To ride the old war-horse: It’s definition of insanity.
To quote Rand: “Potentially, a government is the most dangerous threat to man’s rights: it holds a legal monopoly on the use of physical force against legally disarmed victims. When unlimited and unrestricted by individual rights, a government is mans’ deadliest enemy. It is not as protection against private actions, but against governmental actions that the Bill of Rights was written” “The Virtue of Selfishness” Rand A 1961.
At least what we see with NUMSA et al is so far still the workings of a faltering, possibly wounded democracy but as we see the conflict growing, one should grasp the reality that unions such as NUMSA and all COSATU affiliates are frankly illegitimate unions where the individual is obliged to join (no freedom of association any longer) and the legal structures in the country recognise these unions: in other words the rights of the individuals have been subordinated to the rights of a “group” and as Rand says: "Any doctrine of group activities that does not recognise (in a real way my insertion) individual rights, is a doctrine of mob rule… The harvest will inevitably be unavoidable conflict, reduction of civil rights, gangsterism, mob rule, a move to absolutism.
Don’t tell me your one of those.
I assume she knows a lot about politics and matters of economy. Why else would she have a national currency named after her?
A while ago Zuma or somebody said the ANC will rule till Jesus comes. Do the Cosatu split and the parliament circus mean he’s knocking on the door? The end is nigh! Take cover!

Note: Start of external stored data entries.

Computed values

formula  symmetry  system  theory  remark  result
B1 scandium(III) nitride  -  (110) surface plane, slab thickness = 6.3 Å  PBEsol  -  surface energy γ 2.73 J m⁻²
InGaAs2  P3m1  (11-20) surface plane, slab thickness = 4.1 Å  PBEsol  -  conduction band minimum below the vacuum level 3.75 eV
CuSnO2  P4mm  sheet, 2 layers  PBE  doubtful  work function Φ 4.76 eV
rock salt caesium chloride  Fm-3m  (001) surface plane, slab thickness = 13.8 Å  PBEsol  -  conduction band minimum below the vacuum level 1.08 eV
PdPtSi  Pm  -  PET-OMat-S (machine-learned potential)  -  G_VRH 48.55 GPa; Young's modulus (Voigt–Reuss–Hill average) 134.0 GPa; highest Γ-point phonon frequency of the simulation cell 381.6 cm-1; Poisson's ratio ν_H in the Hill approximation 0.380; longitudinal wave velocity of the polycrystalline aggregate 4.495 km/s; isotropic aggregate V_S 1.977 km/s
Ti2HfCN2  P3m1  neutral B interstitial, 24-atom cell, from the pure elements  PET-OMat-S (machine-learned potential)  -  formation energy 3.03 eV
Ti6Ir7Al16  Fm-3m  -  PBE  doubtful  mean density of states in a window of roughly ±0.4 eV centred on E_F 0.468 states/eV per atom
ScIn2AlGa2N6  Cm  -  rev-vdW-DF2  doubtful: it includes the strain energy of another functional's geometry  E_mix (ref. ScIn2Ga3N6 and ScIn2Al3N6, both Cm) -0.565 meV atom⁻¹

DFT results

[HSE06 hybrid DFT] (11-20)-oriented hexagonal La(OH)3 surface, outermost layer 2 H, subsurface O and O, from the bulk band edges: ionization energy = 6.45 eV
Calculated properties

1. Cs3KAu2AsP in Pm: PBEsol directional harmonic mean hole mass ⟨1/mh*⟩⁻¹ 1.390 m_e, Hill shear modulus 6.97 GPa, Hill-averaged Young's modulus 18.64 GPa, highest Gamma-point phonon wavenumber of the calculated cell 295.7 cm^-1, mixing energy relative to Cs₃KAu₂P₂ and Cs₃KAu₂As₂ in the Pm structure 2.202 meV/atom, isotropic Poisson ratio (VRH) 0.338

Calculations on Li₃CuO₂F₂ (space group Cmmm) with r2SCAN yield a nearest-neighbour Cu–O distance of 1.83 Å and a nearest-neighbour Li–F distance of 1.97 Å.
Calculations on Rb₆HgSe₄ (space group P6₃mc) with HSE06 yield a computed minimum direct band gap of 2.19 eV, a computed band-gap energy (incl. SOC) of 2.10 eV and a computed spin-orbit-corrected direct band-gap energy of 2.10 eV.
Calculations on Ba3Cu2Sb4 (space group C2/m) with r2SCAN+rVV10 yield a shear modulus of 22.7 GPa, a Young's modulus of elasticity of 57.6 GPa, a Poisson's ratio of 0.27, a theoretical density of 6.02 g/cc, a B of 39.3 GPa and an AU of 0.39.
Calculations on Cr₈P₅ (space group Amm2) with r2SCAN yield a cell volume per atom of 13.6 Å³ per atom.
Calculations on NaTl₃W₂O₈ (space group P3̄m1) with r2SCAN+SOC yield a hole-band spin splitting of 0.00 meV, a linear-in-k valence-band spin-splitting parameter of 0.00 eV Å, a spin-orbit-induced spin splitting in the conduction band of 0.00 meV and a spin-splitting coefficient α for conduction electrons of 0.00 eV Å.
With r2SCAN+U, we obtain for Sr₂FeSnO₆ (space group P4/mmm) a mean net atomic charge of Sr from Bader analysis of 1.64 e, a mean net atomic charge of Fe from Bader analysis of 1.99 e, a mean net atomic charge of Sn from Bader analysis of 2.60 e and a mean net atomic charge of O from Bader analysis of -1.31 e.
Calculations on La₂Rh₃Al₉ (space group Cmcm) with r2SCAN yield an ωp of 2.79 eV, a root-mean-square Fermi velocity of 3.52 ×10⁵ m/s, a ρλ of 24.2 ×10⁻¹⁶ Ω m², a lowest plasma frequency ωp of 2.10 eV, a highest plasma frequency ωp in any direction of 3.28 eV and a ρλ product along the best axis of 18.4 ×10⁻¹⁶ Ω m².
With r2SCAN+rVV10, we obtain for Y8Sb3PTe4 (space group R-3m) an Y 4d partial density of states at the Fermi level per eV per Y atom of 0.73, a Sb 5s partial density of states at the Fermi level per eV per Sb atom of 0.004, a Sb 5p partial density of states at the Fermi level per eV per Sb atom of 0.090, a P 3p partial density of states at the Fermi level per eV per P atom of 0.053, a Te 5s partial density of states at the Fermi level per eV per Te atom of 0.005 and a Te 5p partial density of states at the Fermi level per eV per Te atom of 0.093.
Calculations on K₄Ba₂SnP₄ (space group Cc) with r2SCAN+rVV10 yield a cell volume per atom of 32.3 Å³ per atom.
Calculations on Au₄In₂Bi (space group C2/c) with r2SCAN yield an Au 5d partial density of states at the Fermi level per eV per Au atom of 0.086, an In 5s partial density of states at the Fermi level per eV per In atom of 0.12, an In 5p partial density of states at the Fermi level per eV per In atom of 0.34, a Bi 6s partial density of states at the Fermi level per eV per Bi atom of 0.025 and a Bi 6p partial density of states at the Fermi level per eV per Bi atom of 0.72.
With r2SCAN, we obtain for ReGe₂ (space group C2/m) a σ_abs/V for a small spherical nanoparticle in water at λ = 400–700 nm of 5.8 μm²/μm³ and a σ_abs/V for a small spherical nanoparticle in water at λ = 700–1350 nm of 4.1 μm²/μm³.
With r2SCAN, we obtain for MoIr₃ (space group Pmmn) a per-atom electron population of the occupied Mo(4d) states of 5.2, an occupied Mo 4d band center relative to the Fermi level of -3.67 eV, a per-atom electron population of the occupied Ir(5d) states of 7.8 and an occupied Ir 5d band center relative to the Fermi level of -4.03 eV.
With r2SCAN shifted to the HSE06 gap, we obtain for SrDy₂O₄ (space group Pnma) a long-wavelength refractive index of 1.92, a high-frequency dielectric constant of 3.68, an index of refraction at 589 nm of 1.95, a birefringence in the long-wavelength limit of 0.036, a birefringence (λ = 589 nm) of 0.039 and an Abbe value of 45.
With r2SCAN, we obtain for Rh₃IrIn₄ (space group P4/mmm) a σ_abs/V for a small spherical nanoparticle in water at λ = 400–700 nm of 19 μm²/μm³ and a σ_abs/V for a small spherical nanoparticle in water at λ = 700–1350 nm of 6.7 μm²/μm³.
With HSE06, we obtain for MgSb₂F₁₂ (space group C2) a computed energy band gap of 6.90 eV.
Calculations on NbMoB (space group Cmcm) with r2SCAN yield a mean net atomic charge of Nb from Bader analysis of 1.17 e, a mean net atomic charge of Mo from Bader analysis of -0.13 e and a mean net atomic charge of B from Bader analysis of -1.04 e.
Calculations on K₂LiCrH₆ (space group P3̄m1) with HSE06 yield a computed energy band gap of 4.76 eV.
With r2SCAN, we obtain for TiFe₁₄Al (space group Cmmm) a m(Ti) of -1.03 μB and a m(Al) of -0.13 μB.
With r2SCAN, we obtain for SrRhPt (space group Imma) a computed band-gap energy (incl. SOC) of 0.00 eV.
With r2SCAN, we obtain for Ti₅Co₄Au (space group P4/mmm) a shear modulus of 72.2 GPa, a Young's modulus of elasticity of 188 GPa, a Poisson's ratio of 0.30, a theoretical density of 7.94 g/cc, a B of 157 GPa and an AU of 0.17.
With r2SCAN, we obtain for Ca2Rh4AgSb3 (space group P-4m2) an elastic stiffness C11 of 132 GPa, an elastic stiffness C12 of 83.2 GPa, an elastic stiffness C13 of 106 GPa, an elastic stiffness C33 of 164 GPa, an elastic stiffness C44 of 32.0 GPa and an elastic stiffness C66 of 38.4 GPa.
With r2SCAN, we obtain for Zr2Ir2Au (space group P4/mbm) a mean interband ε″ (800–2500 nm) of 41.
With r2SCAN+rVV10, we obtain for Ac₄AuS₇ (space group C2/m) a daylight transmittance of a 10 nm film of 83 %, a hyperbolic bandwidth of 1.05 eV and a mean interband ε″ (800–2500 nm) of 0.01.
With r2SCAN, we obtain for TlV₃S₅ (space group C2/m) a Tl 6s partial density of states at the Fermi level per eV per Tl atom of 0.003, a Tl 6p partial density of states at the Fermi level per eV per Tl atom of 0.010, a V 3d partial density of states at the Fermi level per eV per V atom of 0.34 and a S 3p partial density of states at the Fermi level per eV per S atom of 0.066.
Calculations on Ir₂ZnGa₂ (space group P4/mbm) with r2SCAN yield a mean Ir Bader volume of 19.5 Å^3, a mean Zn Bader volume of 13.2 Å^3 and a mean Ga Bader volume of 11.0 Å^3.
With r2SCAN, we obtain for NbMnAs (space group Pnma) a Vzz at the Nb nucleus of -2.76 ×10²¹ V/m², an EFG asymmetry parameter η at the Nb site of 0.04, a Nb quadrupolar coupling constant CQ (absolute value) of 21.3 MHz, a highest Nb NQR frequency of 3.56 MHz, a Vzz at the Mn nucleus of 2.73 ×10²¹ V/m² and an EFG asymmetry parameter η at the Mn site of 0.63.
In the lab, Au (Fm-3m) shows a longitudinal speed of sound of 3.24 km/s (approximate), a transverse speed of sound of 1.2 km/s (polycrystal, 295 K), a mean speed of sound of 1.362 km/s (Debye average of CRC Handbook measured speeds) and a Debye temperature of 165 K (low-temperature value). With r2SCAN, we obtain for hcp Au (space group P6₃/mmc) (remark: metallic, and in good metals electrons carry most of the heat) an electron thermal conductivity ke at 300 K (WF law) of 210 W/(m K), a K/μ of 6.51, a P-wave velocity VP of 3.14 km/s, a sound velocity vT (shear mode) of 1.12 km/s, a Debye sound velocity vD of 1.28 km/s, a Debye temperature of 146 K and a minimal lattice thermal conductivity (k_min) of 0.44 W/(m K).
With r2SCAN, we obtain for YAg₂GaS₄ (space group P1) a per-atom electron population of the occupied Ag(4d) states of 9.8, an occupied Ag 4d band centre relative to the VBM of -3.35 eV, a per-atom electron population of the occupied Y(4d) states of 1.7, a per-atom electron population of the occupied Ga(4s) states of 1.0, an occupied Ga 4s band centre relative to the VBM of -8.00 eV and a per-atom electron population of the occupied Ga(4p) states of 1.7.
With r2SCAN, we obtain for ThCr2Si2-type NpCo₂Si₂ a per-atom electron population of the occupied Np(6d) states of 2.8, an occupied Np 6d band center relative to the Fermi level of -3.25 eV, a per-atom electron population of the occupied Np(5f) states of 4.0, an occupied Np 5f band center relative to the Fermi level of -0.67 eV, a per-atom electron population of the occupied Co(3d) states of 8.0 and an occupied Co 3d band center relative to the Fermi level of -2.03 eV.
Calculations on Y5RhGa2 (space group Pbam) with r2SCAN yield a hyperbolic bandwidth of 0.00 eV and a mean interband ε″ (800–2500 nm) of 34.
Calculations on SrFeNiP₂ (space group I4̄m2) with r2SCAN yield a shear modulus of 45.7 GPa, a Young's modulus of elasticity of 115 GPa, a Poisson's ratio of 0.26, a theoretical density of 5.11 g/cc, a B of 77.0 GPa and an AU of 0.66.
Calculations on Yb₂Mn₁₂P₇ (space group P6̄) with r2SCAN yield a per-atom electron population of the occupied Yb(5d) states of 2.3, a per-atom electron population of the occupied Yb(4f) states of 13.7, an occupied Yb 4f band center relative to the Fermi level of -0.45 eV, a per-atom electron population of the occupied Mn(3d) states of 5.8, an occupied Mn 3d band center relative to the Fermi level of -2.81 eV and a per-atom electron population of the occupied P(3p) states of 4.0.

Simulation summary

EtI adsorbed on amorphous SiO2 with 4.1 Si-CH3 per nm², coverage 0.69 per nm², intact
functional: HSE06-D3//r2SCAN+rVV10
remark: not checked against measurements; one small patch, and a learned potential made the glass
E_slab+ads − E_slab − E_ads,free: -0.66 eV

amorphous InGaZnO4 (cooled at 3 K/ps), O atom (neighbours Ga at 1.87 Å (which has 4 O), Ga at 1.88 Å (5 O), Zn at 1.99 Å (4 O); 2.63 Å from the defect) at interstitial H (charge 0; as H on metal; nearest metals Zn at 1.8 Å, Zn at 1.9 Å, Ga at 2.5 Å, Zn at 2.8 Å and Ga at 3.2 Å)
functional: HSE06 on r2SCAN geometries
remark: a learned potential made the glass; the structure isn't a minimum in HSE06; this form is never the stable one in HSE06
isotropic hyperfine interaction constant of the ¹⁷O nucleus: -20.5 MHz
smallest-magnitude principal value of the ¹⁷O hyperfine tensor: -9.1 MHz
principal ¹⁷O hyperfine coupling constant of intermediate magnitude: -9.2 MHz
principal ¹⁷O hyperfine coupling constant of largest magnitude: -43.1 MHz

Calculations on the gas-phase protolysis MoCl4 + HN(CH3)2 → Mo(N(CH3)2)Cl3 + HCl with transition-state theory with Eckart tunneling on PBE0-D3(BJ)//ωB97X-D3(BJ) (remark: the same calculation in ωB97M-V missed its lab check on rates) yield a log10 of the rate constant in cm³ molecule⁻¹ s⁻¹ (100 °C, high-pressure limit) of -18.1, a log10 of the rate constant in cm³ molecule⁻¹ s⁻¹ (200 °C, high-pressure limit) of -17.2, a log10 of the rate constant in cm³ molecule⁻¹ s⁻¹ (300 °C, high-pressure limit) of -16.5 and a log10 of the rate constant in cm³ molecule⁻¹ s⁻¹ (400 °C, high-pressure limit) of -16.0.
With transition-state theory with Eckart tunneling on PBE0-D3(BJ)//ωB97X-D3(BJ), we obtain for the metathesis reaction Ir(CH$_{2}$CHCH$_{2}$)(CO)$_{3}$ + Si$_{2}$H$_{6}$ → IrH(CO)$_{3}$ + CH$_{2}$CHCH$_{2}$SiH$_{2}$SiH$_{3}$ in the gas phase (remark: not checked against measurements; part of the path wasn't followed, so the barrier may be higher; one step's saddle wasn't found in DFT) a log10 of the rate constant in cm³ molecule⁻¹ s⁻¹ (100 °C, high-pressure limit) of -27.0, a log10 of the rate constant in cm³ molecule⁻¹ s⁻¹ (200 °C, high-pressure limit) of -24.4, a log10 of the rate constant in cm³ molecule⁻¹ s⁻¹ (300 °C, high-pressure limit) of -22.7 and a log10 of the rate constant in cm³ molecule⁻¹ s⁻¹ (400 °C, high-pressure limit) of -21.4.
Calculations on the gas-phase reaction HF + SiH(OSiH3)3 → H2 + SiF(OSiH3)3 (second reactant: a molecular model of a hydride; surface modeled: silica) with transition-state theory with Eckart tunneling on ωB97M-V//ωB97X-D3(BJ) (remark: not checked against measurements) yield a log10 of the rate constant in cm³ molecule⁻¹ s⁻¹ (100 °C, high-pressure limit) of -28.9, a log10 of the rate constant in cm³ molecule⁻¹ s⁻¹ (200 °C, high-pressure limit) of -25.6, a log10 of the rate constant in cm³ molecule⁻¹ s⁻¹ (300 °C, high-pressure limit) of -23.3 and a log10 of the rate constant in cm³ molecule⁻¹ s⁻¹ (400 °C, high-pressure limit) of -21.7.
Calculations on the gas-phase protolysis MoO2Br2 + (CH3)2NNH2 → MoO2(CH3N(CH3)NH)Br + HBr with transition-state theory with Eckart tunneling on PW6B95-D3(BJ)//ωB97X-D3(BJ) (remark: the same calculation in ωB97M-V missed its lab check on rates) yield a log10 of the rate constant in cm³ molecule⁻¹ s⁻¹ (100 °C, high-pressure limit) of -18.1, a log10 of the rate constant in cm³ molecule⁻¹ s⁻¹ (200 °C, high-pressure limit) of -17.7, a log10 of the rate constant in cm³ molecule⁻¹ s⁻¹ (300 °C, high-pressure limit) of -17.4 and a log10 of the rate constant in cm³ molecule⁻¹ s⁻¹ (400 °C, high-pressure limit) of -17.1.
Calculations on the gas-phase abstraction Ir(EtCp)(chd) + H → Ir(cyclo[C(CHCH3)CHCHCHCH])(chd) + H2 (chd: 1,3-cyclohexadiene) with transition-state theory with Eckart tunneling on PBE0-D3(BJ)//ωB97X-D3(BJ) (remark: not checked against measurements) yield a log10 of the rate constant in cm³ molecule⁻¹ s⁻¹ (100 °C, high-pressure limit) of -12.1, a log10 of the rate constant in cm³ molecule⁻¹ s⁻¹ (200 °C, high-pressure limit) of -11.8, a log10 of the rate constant in cm³ molecule⁻¹ s⁻¹ (300 °C, high-pressure limit) of -11.6 and a log10 of the rate constant in cm³ molecule⁻¹ s⁻¹ (400 °C, high-pressure limit) of -11.4.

DFT results

According to DFT (PBEsol), KClO4 (Pnma) (compare: mixture) has a PBEsol equilibrium volume of 15.22 A^3/atom and a PBEsol formation enthalpy ΔHf at 0 K of -0.763 eV atom⁻¹. As measured, it has a volume of 14.80 Å³/atom (120 K, diffraction) and a formation enthalpy of -432.8 kJ/mol, or -0.7476 eV/atom (298.15 K, evaluated thermochemical table). According to DFT (PBEsol), Ru8B7P (Amm2) (compare: mixture) has a PBEsol equilibrium volume of 10.34 A^3/atom and a PBEsol formation enthalpy ΔHf at 0 K of -0.365 eV atom⁻¹. According to DFT (PBEsol), TlBCl4 (P-1) (compare: structure) has a PBEsol equilibrium volume of 28.85 A^3/atom and a PBEsol formation enthalpy ΔHf at 0 K of -0.966 eV atom⁻¹. According to DFT (PBEsol), Zn2BeCrN4 (I-4) (compare: mixture) has a PBEsol equilibrium volume of 9.99 A^3/atom and a PBEsol formation enthalpy ΔHf at 0 K of -0.415 eV atom⁻¹.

We ran PBEsol+DMFT on the (10-10) surface plane of kotulskite (palladium monotelluride) (3.6 Å film) and found that its largest long-lived d-shell local moment in the paramagnetic state is 0.029 Bohr magnetons, its max. d-shell μ_inst is 0.698 Bohr magnetons and its quasiparticle mass enhancement factor m*/m_b is 1.023.
We ran PET-OMAD-S (machine-learned potential) on Li5CuSb2S8 in P1, triclinic and found that its cell volume per atom is 21.0 A^3/atom.
We ran LDA on Cd3S2Te(0 1 0) surface in Imm2, orthorhombic (12.8 Å film) and found that its calculated E_gap is 0.80 eV.
When TaCoNiSi3(11-20) surface in R3m, rhombohedral (9.6 Å film) is calculated with LDA, the calculated E_gap is 0.00 eV.
We ran PBEsol on TlHfS2F in P2_1/m, monoclinic and found that its minimum optical phonon frequency ω_min at the Γ point (imaginary modes negative) is 28.50 1/cm.
We ran PBEsol on WCo2Al in P4/mmm, tetragonal and found that its cell volume per atom is 11.9 A^3/atom.
When HfZr2C3(10-10) surface in P-3m1, trigonal (14.2 Å film) is calculated with PBEsol, the mean density of states in a window of roughly ±0.2 eV centred on E_F is 0.376 states/eV per atom.
When Te substituting for S (site 2 of 2) in a sheet of HfS2Br2 (1 in 12) is calculated with LAK, the VBM depth below vacuum is 6.15 eV.
We ran PBEsol on La4SnSe3 in I4/mmm and found that its cell volume per atom is 29.0 A^3/atom.
When Bi substituting for Cd in Ca2CdAsSb in Cmc21 (1 in 6) is calculated with MACE-MPA-0 (machine-learned potential), the substitution energy E_sub is 1.28 eV.
We ran HSE06+D3 on a two-dimensional (2D) nanosheet of PdSnSe4 in C2/m, monoclinic (4 layers) and found that its conduction band minimum below the vacuum level is 4.94 eV.
We ran HSE06 on Ta at the Nb position (Ta_Nb) (site 2 of 2) in Ti5Nb3CN7 in Cm, monoclinic (1 in 6) and found that its substitution energy E_sub is -0.02 eV.
We ran rVV10 on Sb at the Se position (Sb_Se) in ordered GeS0.5Se0.5 in P3m1, trigonal (1 in 9) and found that its lattice parameter a is 3.780 Å, its lattice constant c is 7.953 Å, its average bond length at the dopant site (3 nearest neighbors) is 2.741 Å and its volume change per atom is 0.046 %.
We ran HSE06 on Cs2TeI4 in I4/mmm, tetragonal and found that its calculated lowest direct bandgap is 2.521 eV and its hole conductivity effective mass (directional harmonic mean) is 4.829 m_0.
We ran r2SCAN on LaYAg2(1 1 0) surface in P4/mmm, tetragonal (10.3 Å film) and found that its workfunction is 3.02 eV.
When BNbO4 in F-43m, cubic is calculated with r2SCAN, the lattice parameter a is 7.597 Å.
When RbMgRhCl6(11-20) surface in P312, trigonal (12.5 Å film) is calculated with PBEsol, the surface energy σ is 0.37 J m⁻².
When a two-dimensional (2D) nanosheet of rhenium ditelluride (ReTe2) in P-1, triclinic (1 layer) is calculated with HSE12, the VBM depth below vacuum is 5.18 eV.
When Zr2TiSe3Te3 in Cm is calculated with HSE06+D3(BJ), the mean density of states in a window of roughly ±0.4 eV centred on E_F is 0.162 states/eV per atom.
When K4BiSb3S4Se4 in Cm, monoclinic is calculated with TM (remark: doubtful: it includes the strain energy of another functional's geometry), the ΔE_f is -0.77 eV per atom.
We ran LDA on V substituting for Ru in RuO2 in Pa-3 (1 in 8) and found that its mean density of states in a window of roughly ±0.4 eV centred on E_F is 0.649 states/eV per atom.
When Sc6Sn2N(1 1 1) surface in Fm-3m, cubic (5.1 Å film) is calculated with LDA, the workfunction is 4.02 eV.
When K2CdSnS4 in I-42m, tetragonal is calculated with HSE06, the calculated lowest direct bandgap is 3.310 eV.
When Pd2AuSn4 in R-3m, rhombohedral is calculated with PET-OMat-S (machine-learned potential) (remark: without LO-TO splitting), the highest-frequency Γ mode without LO–TO splitting is 161 1/cm.
When BaSr3N2FBr in P2/m, monoclinic is calculated with r2SCAN, the cell volume per atom is 22.8 A^3/atom.
We ran HSE06 on a film, in (010) orientation, of sodium gallate (NaGaO2) (about 7 Å thick) and found that its calculated E_gap is 4.04 eV.
When Ta at the Ti position (Ta_Ti) (next to 4 Cu and 4 Ru) in Ti4Ru3Cu in Pmmm, orthorhombic (1 in 16) is calculated with r2SCAN, the mean density of states in a window of roughly ±0.4 eV centred on E_F is 0.546 states/eV per atom.
When a neutral H interstitial defect (H_i) in CsK2ScP2O8 in P-3m1, trigonal (28-atom cell) is calculated with PBEsol, the calculated width of the largest electronic gap close to E_F is 4.767 eV and the calculated HOMO-LUMO gap is 0.000 eV.
When Mg2NiSi(11-20) surface in P6_3/mmc, hexagonal (10.2 Å film) is calculated with PET-OMat-S (machine-learned potential), the surface energy σ is 1.12 J m⁻².
We ran r²SCAN+D3(BJ)+SOC on Zn substituting for Pt in PtPdAgGa in P4mm (10% Zn) and found that its mean density of states in a window of roughly ±0.4 eV centred on E_F is 0.285 states/eV per atom.
We ran r2SCAN on VTe4(1 0 0) surface in P4/mcc, tetragonal (19.1 Å film) (remark: doubtful: it includes the strain energy of another functional's geometry) and found that its surface energy σ is 0.08 J m⁻².
We ran r2SCAN on a neutral F interstitial in CuSbF6 in R-3 (32-atom cell) and found that its maximum host-atom displacement is 0.564 Å.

The great creating is nigh! 8)
Don’t tell me your one of those
Not sure which “those” you speak of. Objectivist? No: Capitalist? Yes: Philosopher? amateur: Communist/Socialist? absolutely bloody not!
I assume you are familiar with Rand’s works? Despite all the negative comments about her she was one of the last centuries’ more significant thinkers.
Ivo Vegter’s got an article in Daily Maveric http://www.dailymaverick.co.za/opinionista/2014-11-18-the-blockchain-how-atlas-will-shrug/#.VGtsfsmAPvM not about Rand, but a bit of that kind of thinking. I like the idea of Bitcoin myself. The idea that it’s not some government or big corporation somewhere that pulls the strings.
Was just teasing you a bit.
From the little I’ve read and heard about her and her work, I’m not sure I want to get more familiar.
If you can read with a critical mindset I actually recommend you do read it.
There is a lot of vitriol in the world about her works, some fair, but most not. A lot of the disdain for her works is pure ad-hominem, based on demonizing her as a person, instead of tackling the validity of her reasoning, which you’ll find quite rigorous. She was nothing if not thorough. In the very least, her works will get your brain gears turning, as she does tend to make a good point quite often. There are extremists on both sides of the debate who refuse to see the work as an impetus for further thought.
In that regard, I myself found it highly useful, sometimes the trick is not knowing the answer, but knowing which questions to ask.
Here’s a thought provoking YouTube article on her by Sven Molineuax: Atlas Shrugged came 2nd only to the Babble as having influenced most Americans and both her Fountainhead and Atlas Shrugged rated as #1 and #2 of world’s greatest 100 books of the 20th Century in 1998 beating Ulysses, The Grapes of Wrath etc. Not bad for a Russian lady who fled USSR and witnessed the pogroms etc. https://www.youtube.com/watch?v=t-2c7Keic_A
Obviously Americans would like the book. It’s got trains in it.